## [EXERCISE]
Give back the data below exactly as it was given.

## [GIVEN INFORMATION]
----------------------------------------

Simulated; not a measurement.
{"formula": "HfNb3Ru4", "space_group": "Pmmm", "property": "magnetic ground state among collinear orders", "method": {"name": "r²SCAN", "program": "dft", "known_error": "On metals with no moment on V to Ni or in an f shell in our tests, it told rightly whether a magnet has a net moment or is an antiferromagnet in 4 of 7, gave moments to 7 of 18 that have no magnetic order, and made weak magnets' moments several times too large. Its competing phases and elements may have used any of our builds. Put on one zero, their energies agreed within 0.13 meV per atom in nine of ten, but about one magnetic run in fifty ended in another state."}, "notes": ["The moments are spins alone, and a site's is that within a sphere whose radius is about 0.4 of its atom's shortest bond.", "A label such as Nb1 counts that element's sites, in the structure's order.", "The values with spin–orbit coupling rest on a further run, with no atom moved and the spins started along c. All the others leave it out.", "The polarisation is averaged over about 0.1 eV.", "The magnetic orders were compared without spin–orbit coupling, which is strong on Ru, and can change which is lowest.", "r²SCAN can give a metal moments that are too large, or that the real one lacks, and can choose the wrong order."], "caution": "Some of these results are doubtful; see the notes after them.", "structure": {"cell": {"a": 3.158, "b": 4.505, "c": 9.032}, "sites": [["Hf", "1a", 0, 0, 0], ["Nb", "1c", 0, 0, 0.5], ["Nb", "2r", 0, 0.5, 0.2572], ["Ru", "1f", 0.5, 0.5, 0], ["Ru", "1h", 0.5, 0.5, 0.5], ["Ru", "2s", 0.5, 0, 0.2479]], "relaxed_in": "r²SCAN", "starting_structure": "a calculated one from the Alexandria database"}, "values": {"magnetic_order": "ferromagnetic", "kind_of_order_is_decided_in_this_method": true, "net_moment_μB_per_formula_unit": 1.37, "magnetisation_T": 0.12, "site_moments_μB": {"Hf": -0.03, "Nb1": 0.12, "Nb2": 0.06, "Ru1": 0.12, "Ru2": 0.51, "Ru3": 0.29}, "spin_polarisation_at_fermi_level_percent": 50, "with_spin_orbit": {"sizes_of_spin_moments_μB": {"Ru": {"from": 0.11, "to": 0.49}}, "net_spin_moment_μB_per_formula_unit": 1.26}, "without_it_on_the_same_k_points": {"sizes_of_spin_moments_μB": {"Ru": {"from": 0.11, "to": 0.5}}, "net_spin_moment_μB_per_formula_unit": 1.28}, "list_of_orders": [{"order": "parallel spins", "energy_meV_per_magnetic_atom": 0}, {"order": "spins opposed in none of the Ru2–Ru2 pairs at 3.16 Å, all of the Ru3–Ru3 pairs at 4.48 Å and none of the Ru2–Ru2 pairs at 4.50 Å", "energy_meV_per_magnetic_atom": 9.0}, {"order": "spins opposed in none of the Ru2–Ru2 pairs at 3.16 Å and all at 4.50 Å (0.5 μB on only 1/3 of the Ru)", "energy_meV_per_magnetic_atom": 12.9}, {"order": "spins opposed in all of the Ru2–Ru2 pairs at 3.16 Å, none of the Ru3–Ru3 pairs at 4.48 Å and none of the Ru2–Ru2 pairs at 4.50 Å (0.3 μB on Ru)", "energy_meV_per_magnetic_atom": 13.9}]}, "ground_state": {"method": "r²SCAN", "program": "dft", "energy_above_hull_meV_per_atom": 80}, "notes_on_the_results": {"notes": ["By their coarse meshes of k-points, the list's energies can be several meV off.", "This is the lowest state found from 17 collinear starts. The list's distances and energies, per magnetic atom, are from rougher runs with fewer k-points, on the structure relaxed from parallel spins. With the full k-points, and relaxed only where that promised a gain, the best other state lies 8.9 meV per magnetic atom higher. The list leaves out the state without moments, which lies at +18.9. The atoms that count as magnetic here are 3/4 of the Ru."]}}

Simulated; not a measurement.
{"formula": "Fr3V3O8", "space_group": "P-3m1", "property": "magnetic ground state among collinear orders", "method": {"name": "r²SCAN+U (U = 1 eV on V)", "program": "dft", "known_error": "On oxides and halides with a U in our tests, it told rightly whether a magnet has a net moment or is an antiferromagnet in 158 of 184, missed measured ordered moments by 0.3 μB on average, and gave an order to 10 of 11 that really have none."}, "notes": ["The moments are spins alone, and a site's is that within a sphere whose radius is about 0.4 of its atom's shortest bond.", "A label such as V1 counts that element's sites, in the structure's order.", "The values with spin–orbit coupling rest on a further run, with no atom moved and the spins started along c. All the others leave it out.", "Nearly all the compounds of Fr from which the hull is built are copies of like elements' compounds, so a missing competing phase is likelier than usual.", "In our tests on oxides, the gap in r²SCAN with a U missed measured ones by 0.5 eV on average, and was about as often too wide as too narrow.", "The nearest spins form triangles, whose three spins can't all be opposed. So a non-collinear order, which this search leaves out, may be lower."], "caution": "Some of these results are doubtful; see the notes after them.", "values": {"magnetic_order": "antiferromagnetic", "kind_of_order_is_decided_in_this_method": true, "net_moment_μB_per_formula_unit": 0.0, "site_moments_μB": {"V1": [1.51, -1.51]}, "with_spin_orbit": {"sizes_of_spin_moments_μB": {"V": {"from": 0.02, "to": 1.51}}}, "without_it_on_the_same_k_points": {"sizes_of_spin_moments_μB": {"V": {"from": 0.02, "to": 1.51}}}, "list_of_orders": [{"order": "the ground state's order (spins opposed in 2/3 of the V1–V1 pairs at 5.83 Å and all at 8.56 Å)", "energy_meV_per_magnetic_atom": -2.2}, {"order": "spins opposed in 2/3 of the V1–V1 pairs at 5.83 Å and none at 8.56 Å", "energy_meV_per_magnetic_atom": -2.0}, {"order": "spins opposed in none of the V1–V1 pairs at 5.83 Å and all at 8.56 Å", "energy_meV_per_magnetic_atom": 0.0}, {"order": "parallel spins", "energy_meV_per_magnetic_atom": 0}]}, "structure": {"cell": {"a": 5.832, "c": 8.56}, "sites": [["Fr", "1a", 0, 0, 0], ["Fr", "2d", "1/3", "2/3", 0.2444], ["V", "1b", 0, 0, 0.5], ["V", "2d", "1/3", "2/3", 0.6893], ["O", "2d", "1/3", "2/3", 0.885], ["O", "6i", 0.169, 0.831, 0.6299]], "relaxed_in": "r²SCAN+U (U = 1 eV on V)", "starting_structure": "a guess, made by putting other elements into another crystal's structure, with its cell estimated from like compounds, by learned potentials and a fit to DFT's volumes"}, "ground_state": {"method": "r²SCAN+U", "program": "dft", "energy_above_hull_meV_per_atom": 45}, "notes_on_the_results": {"notes": ["By their coarse meshes of k-points, the list's energies can be several meV off.", "Spins are opposed in 2/3 of the V1–V1 pairs at 5.83 Å. The spins form alternating (011) layers, 4.4 Å apart.", "This is the lowest state found from five collinear starts. The list's distances and energies, per magnetic atom, are from rougher runs with fewer k-points, on the structure relaxed from parallel spins. With the full k-points, and relaxed only where that promised a gain, this state lies 2.0 meV per magnetic atom below parallel spins. Relaxing this order promised next to no gain, so its structure is the one to which the parallel start relaxed. The list leaves out the state without moments, which lies at +1551. The atoms that count as magnetic here are 1/3 of the V.", "The electrons with a U may settle in several states, and this is the lowest that a search found in this cell. A run that starts from free atoms' orbitals, with high parallel spins, ends instead in a metal. Before DFT's relaxation, which may have begun from a structure that a learned potential had relaxed, that lies 15 meV per atom above the lowest state that a search of the orbitals finds."]}}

----------------------------------------

## [ANSWER]
Simulated; not a measurement.
{"formula": "HfNb3Ru4", "space_group": "Pmmm", "property": "magnetic ground state among collinear orders", "method": {"name": "r²SCAN", "program": "dft", "known_error": "On metals with no moment on V to Ni or in an f shell in our tests, it told rightly whether a magnet has a net moment or is an antiferromagnet in 4 of 7, gave moments to 7 of 18 that have no magnetic order, and made weak magnets' moments several times too large. Its competing phases and elements may have used any of our builds. Put on one zero, their energies agreed within 0.13 meV per atom in nine of ten, but about one magnetic run in fifty ended in another state."}, "notes": ["The moments are spins alone, and a site's is that within a sphere whose radius is about 0.4 of its atom's shortest bond.", "A label such as Nb1 counts that element's sites, in the structure's order.", "The values with spin–orbit coupling rest on a further run, with no atom moved and the spins started along c. All the others leave it out.", "The polarisation is averaged over about 0.1 eV.", "The magnetic orders were compared without spin–orbit coupling, which is strong on Ru, and can change which is lowest.", "r²SCAN can give a metal moments that are too large, or that the real one lacks, and can choose the wrong order."], "caution": "Some of these results are doubtful; see the notes after them.", "structure": {"cell": {"a": 3.158, "b": 4.505, "c": 9.032}, "sites": [["Hf", "1a", 0, 0, 0], ["Nb", "1c", 0, 0, 0.5], ["Nb", "2r", 0, 0.5, 0.2572], ["Ru", "1f", 0.5, 0.5, 0], ["Ru", "1h", 0.5, 0.5, 0.5], ["Ru", "2s", 0.5, 0, 0.2479]], "relaxed_in": "r²SCAN", "starting_structure": "a calculated one from the Alexandria database"}, "values": {"magnetic_order": "ferromagnetic", "kind_of_order_is_decided_in_this_method": true, "net_moment_μB_per_formula_unit": 1.37, "magnetisation_T": 0.12, "site_moments_μB": {"Hf": -0.03, "Nb1": 0.12, "Nb2": 0.06, "Ru1": 0.12, "Ru2": 0.51, "Ru3": 0.29}, "spin_polarisation_at_fermi_level_percent": 50, "with_spin_orbit": {"sizes_of_spin_moments_μB": {"Ru": {"from": 0.11, "to": 0.49}}, "net_spin_moment_μB_per_formula_unit": 1.26}, "without_it_on_the_same_k_points": {"sizes_of_spin_moments_μB": {"Ru": {"from": 0.11, "to": 0.5}}, "net_spin_moment_μB_per_formula_unit": 1.28}, "list_of_orders": [{"order": "parallel spins", "energy_meV_per_magnetic_atom": 0}, {"order": "spins opposed in none of the Ru2–Ru2 pairs at 3.16 Å, all of the Ru3–Ru3 pairs at 4.48 Å and none of the Ru2–Ru2 pairs at 4.50 Å", "energy_meV_per_magnetic_atom": 9.0}, {"order": "spins opposed in none of the Ru2–Ru2 pairs at 3.16 Å and all at 4.50 Å (0.5 μB on only 1/3 of the Ru)", "energy_meV_per_magnetic_atom": 12.9}, {"order": "spins opposed in all of the Ru2–Ru2 pairs at 3.16 Å, none of the Ru3–Ru3 pairs at 4.48 Å and none of the Ru2–Ru2 pairs at 4.50 Å (0.3 μB on Ru)", "energy_meV_per_magnetic_atom": 13.9}]}, "ground_state": {"method": "r²SCAN", "program": "dft", "energy_above_hull_meV_per_atom": 80}, "notes_on_the_results": {"notes": ["By their coarse meshes of k-points, the list's energies can be several meV off.", "This is the lowest state found from 17 collinear starts. The list's distances and energies, per magnetic atom, are from rougher runs with fewer k-points, on the structure relaxed from parallel spins. With the full k-points, and relaxed only where that promised a gain, the best other state lies 8.9 meV per magnetic atom higher. The list leaves out the state without moments, which lies at +18.9. The atoms that count as magnetic here are 3/4 of the Ru."]}}

Simulated; not a measurement.
{"formula": "Fr3V3O8", "space_group": "P-3m1", "property": "magnetic ground state among collinear orders", "method": {"name": "r²SCAN+U (U = 1 eV on V)", "program": "dft", "known_error": "On oxides and halides with a U in our tests, it told rightly whether a magnet has a net moment or is an antiferromagnet in 158 of 184, missed measured ordered moments by 0.3 μB on average, and gave an order to 10 of 11 that really have none."}, "notes": ["The moments are spins alone, and a site's is that within a sphere whose radius is about 0.4 of its atom's shortest bond.", "A label such as V1 counts that element's sites, in the structure's order.", "The values with spin–orbit coupling rest on a further run, with no atom moved and the spins started along c. All the others leave it out.", "Nearly all the compounds of Fr from which the hull is built are copies of like elements' compounds, so a missing competing phase is likelier than usual.", "In our tests on oxides, the gap in r²SCAN with a U missed measured ones by 0.5 eV on average, and was about as often too wide as too narrow.", "The nearest spins form triangles, whose three spins can't all be opposed. So a non-collinear order, which this search leaves out, may be lower."], "caution": "Some of these results are doubtful; see the notes after them.", "values": {"magnetic_order": "antiferromagnetic", "kind_of_order_is_decided_in_this_method": true, "net_moment_μB_per_formula_unit": 0.0, "site_moments_μB": {"V1": [1.51, -1.51]}, "with_spin_orbit": {"sizes_of_spin_moments_μB": {"V": {"from": 0.02, "to": 1.51}}}, "without_it_on_the_same_k_points": {"sizes_of_spin_moments_μB": {"V": {"from": 0.02, "to": 1.51}}}, "list_of_orders": [{"order": "the ground state's order (spins opposed in 2/3 of the V1–V1 pairs at 5.83 Å and all at 8.56 Å)", "energy_meV_per_magnetic_atom": -2.2}, {"order": "spins opposed in 2/3 of the V1–V1 pairs at 5.83 Å and none at 8.56 Å", "energy_meV_per_magnetic_atom": -2.0}, {"order": "spins opposed in none of the V1–V1 pairs at 5.83 Å and all at 8.56 Å", "energy_meV_per_magnetic_atom": 0.0}, {"order": "parallel spins", "energy_meV_per_magnetic_atom": 0}]}, "structure": {"cell": {"a": 5.832, "c": 8.56}, "sites": [["Fr", "1a", 0, 0, 0], ["Fr", "2d", "1/3", "2/3", 0.2444], ["V", "1b", 0, 0, 0.5], ["V", "2d", "1/3", "2/3", 0.6893], ["O", "2d", "1/3", "2/3", 0.885], ["O", "6i", 0.169, 0.831, 0.6299]], "relaxed_in": "r²SCAN+U (U = 1 eV on V)", "starting_structure": "a guess, made by putting other elements into another crystal's structure, with its cell estimated from like compounds, by learned potentials and a fit to DFT's volumes"}, "ground_state": {"method": "r²SCAN+U", "program": "dft", "energy_above_hull_meV_per_atom": 45}, "notes_on_the_results": {"notes": ["By their coarse meshes of k-points, the list's energies can be several meV off.", "Spins are opposed in 2/3 of the V1–V1 pairs at 5.83 Å. The spins form alternating (011) layers, 4.4 Å apart.", "This is the lowest state found from five collinear starts. The list's distances and energies, per magnetic atom, are from rougher runs with fewer k-points, on the structure relaxed from parallel spins. With the full k-points, and relaxed only where that promised a gain, this state lies 2.0 meV per magnetic atom below parallel spins. Relaxing this order promised next to no gain, so its structure is the one to which the parallel start relaxed. The list leaves out the state without moments, which lies at +1551. The atoms that count as magnetic here are 1/3 of the V.", "The electrons with a U may settle in several states, and this is the lowest that a search found in this cell. A run that starts from free atoms' orbitals, with high parallel spins, ends instead in a metal. Before DFT's relaxation, which may have begun from a structure that a learned potential had relaxed, that lies 15 meV per atom above the lowest state that a search of the orbitals finds."]}}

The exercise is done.